Boston drowns in historic 15ft flood of ice water – trapping people in cars and homes – as ‘bomb cyclone’ storm hits Northeast closing schools, cancelling 4,000 flights, closing JFK airport and killing 6

Friday, January 5, 2018
By Paul Martin

The Northeast is currently being battered by a severe winter storm that started early Thursday morning
A rapid plunge in pressure has caused a ‘bomb cyclone’ system of fast heavy snowfall and winds up to 76 mph
Boston experienced historic flooding as floodwaters hovered close to 15.1 foot mark similar to Blizzard of 1978
Three people were killed in North Carolina, one in South Carolina and two in Virginia, officials said
The storm has caused traffic chaos as plows work around-the-clock to try and keep roads clear
More than 5,000 flights in and out of the US today have been cancelled thanks to the storm
All flights in and out of JFK and LaGuardia Airports in New York City have been temporarily suspended
JFK will be closed until 7am Friday morning, but LaGuardia and Newark Liberty International Airports are open
Schools were ordered closed in New York, many parts of New Jersey, Boston and elsewhere in the region
Temperatures are expected to stay well below freezing throughout the weekend, with parts of New England registering temperatures colder than Mars
On Thursday, New York Gov Andrew Cuomo declared a state of emergency for several counties
Meanwhile, Florida, Georgia and SC continue to dig out of the rare winter storm that hit them Wednesday

By VALERIE EDWARDS and ASHLEY COLLMAN
DAILYMAIL.COM
5 January 2018

Boston experienced historic flooding on Thursday, as a ‘bomb cyclone’ winter storm hit the Northeast, bringing heavy snow, winds and storm surge.

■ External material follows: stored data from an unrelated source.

Computed values

- 4H-SiC (space group P63mc), B on Si's site next to C on Si's site: HSE06 (remark: shallow levels aren't counted) highest stable charge 1 e, lowest stable charge -1 e
- BaF$_{2}$O$_{5}$TeW (space group P2$_{1}$/c), V$_{\mathrm{F}}$ defect, at (0.42, 0.03, 0.6) on a 4e lattice site: DD-RSH-CAM (remark: further charges may be stable) transition level above valence band (+1/0) 4.30 eV, transition level below conduction band (+1/0) 1.60 eV
- B$_{6}$C$_{3}$Nb$_{7}$ (space group Cmmm), (021) surface, Nb termination above Nb and C: r²SCAN work function 3.85 eV
- O$_{11}$Se$_{2}$V$_{2}$ (space group C2/c), v$_{\mathrm{O}}$ defect, 8f site at (0.15, 0.12, 0.91), in equilibrium with the host's decomposition products: r2SCAN with HSE06 band edges (remark: further charges may be stable) formation energy with Fermi level in mid gap 0.78 eV
- diamond-cubic carbon, migration of the Fe interstitial, q = +1, unpaired electrons: 1: r²SCAN migration barrier (in all three dimensions) 1.41 eV
- ClF$_{6}$Na$_{3}$Sn$_{2}$ (space group R-3c), Mg$_{\mathrm{Na}}$ defect, Wyck. 6b, frac. coords. 0 0 0: r2SCAN with HSE06 band edges zero phonon line (hole capture at charge 0) 3.03 eV, relaxation energy (hole capture at charge 0) 1.26 eV, mean phonon energy (hole capture at charge 0) 33 meV, classical barrier to nonradiative capture (hole capture at charge 0) 0.62 eV, emission peak if radiative (hole capture at charge 0) 1.76 eV, emission width at 300 K (hole capture at charge 0) 0.64 eV
- Ir$_{2}$Si (space group Pnma), V$_{\mathrm{Si}}^{0}$ defect, under silicon-rich conditions: r²SCAN formation energy 2.91 eV
- CaNi$_{3}$ (space group R-3m), (0001) surface, a half layer of Ni termination above Ca: r²SCAN outer atoms move out from slab middle (Ni) -0.26 Å
- AgAuO$_{2}$ (space group P2$_{1}$/c), F$_{\mathrm{O}}$ defect: r2SCAN with HSE06 band edges emission width at 300 K (hole capture at charge 0) 0.41 eV
- CsGeHgSe$_{3}$ (space group C2/m), V$_{\mathrm{Cs}}^{0}$ defect, under cesium-rich conditions: r2SCAN+rVV10 formation energy 4.15 eV
- Ga$_{2}$SbSe$_{4}$ (space group P4/nnc), Cl$_{\mathrm{Se}}$ defect: r2SCAN+rVV10 with HSE06 band edges transition level above valence band (+1/-1) 1.78 eV, transition level below conduction band (+1/-1) 0.70 eV
- CaCl$_{4}$V (space group C2/m): r2SCAN+U+rVV10 formation energy -2.14 eV/atom
- hafnium silicate (HfSiO$_{4}$) (space group I4$_{1}$/amd), (Si$_{\mathrm{Hf}}$–V$_{\mathrm{Hf}}$) defect complex: PBE0 (remark: the host may rearrange around Si_Hf–v_Hf(+2); the host may rearrange around Si_Hf–v_Hf(+1)) transition level above valence band (+2/+1) 1.07 eV
- Bi$_{4}$F$_{2}$OSr$_{8}$ (space group I4/mmm), (103) surface, SrO termination above Sr, from the bulk band edges: HSE06 ionization potential 2.34 eV
- Sr5Sn3 (space group I4/mcm), (112) surface, ending in half a plane of Sr over Sr: r²SCAN tensile surface stress averaged over directions 0.5 N/m
- zinc-blende aluminum arsenide, migration of the Mg interstitial, q = +2: HSE06 migration barrier (in all three dimensions) 1.04 eV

Meteorologists said Boston was unofficially nearing a water level record set during the Blizzard of 1978.

Matt Doody, a meteorologist at the National Weather Service in Taunton, told the Boston Herald that the Weather Service couldn’t ‘officially’ call it a new record, but the water was hovering around the 15.1 foot mark set during the historic storm 40 years ago.

The system is also very similar to a storm that hit the Northeast on the exact same day in 1989, according to the Weather Service.

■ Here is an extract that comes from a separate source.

Simulation summary

- otherwise Cl-covered Si(001) with a (2×1) reconstruction, reaction SiH2Cl2(g) → SiHCl2* + H* (dissociative adsorption) at the two atoms of one dimer (bare Si and bare Si), lateral cell area of 2.36 nm²: r2SCAN+rVV10 (remark: not checked against measurements) adsorption energy prior to reaction, negative for binding -0.65 eV, reaction energy relative to the separated reactants -2.33 eV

At least a dozen people have been rescued from flooded homes in Marshfield, and a handful of others were rescued from cars under water in the South Shore region of Massachusetts.

‘It’s up over the roof of cars. It’s up over four feet,’ Deputy Fire Chief Louis Cipullo said of the floodwaters in the area.

Massachusetts Gov Charlie Baker said the flooding resulting from a ‘historic high tide’ led to the deployment of a number of National Guard high-water rescue vehicles to help stranded residents and vehicles.

The nor’easter dumped as much as 18 inches of snow from the Carolinas to Maine – causing schools and offices to close and more than 5,000 flights to be cancelled.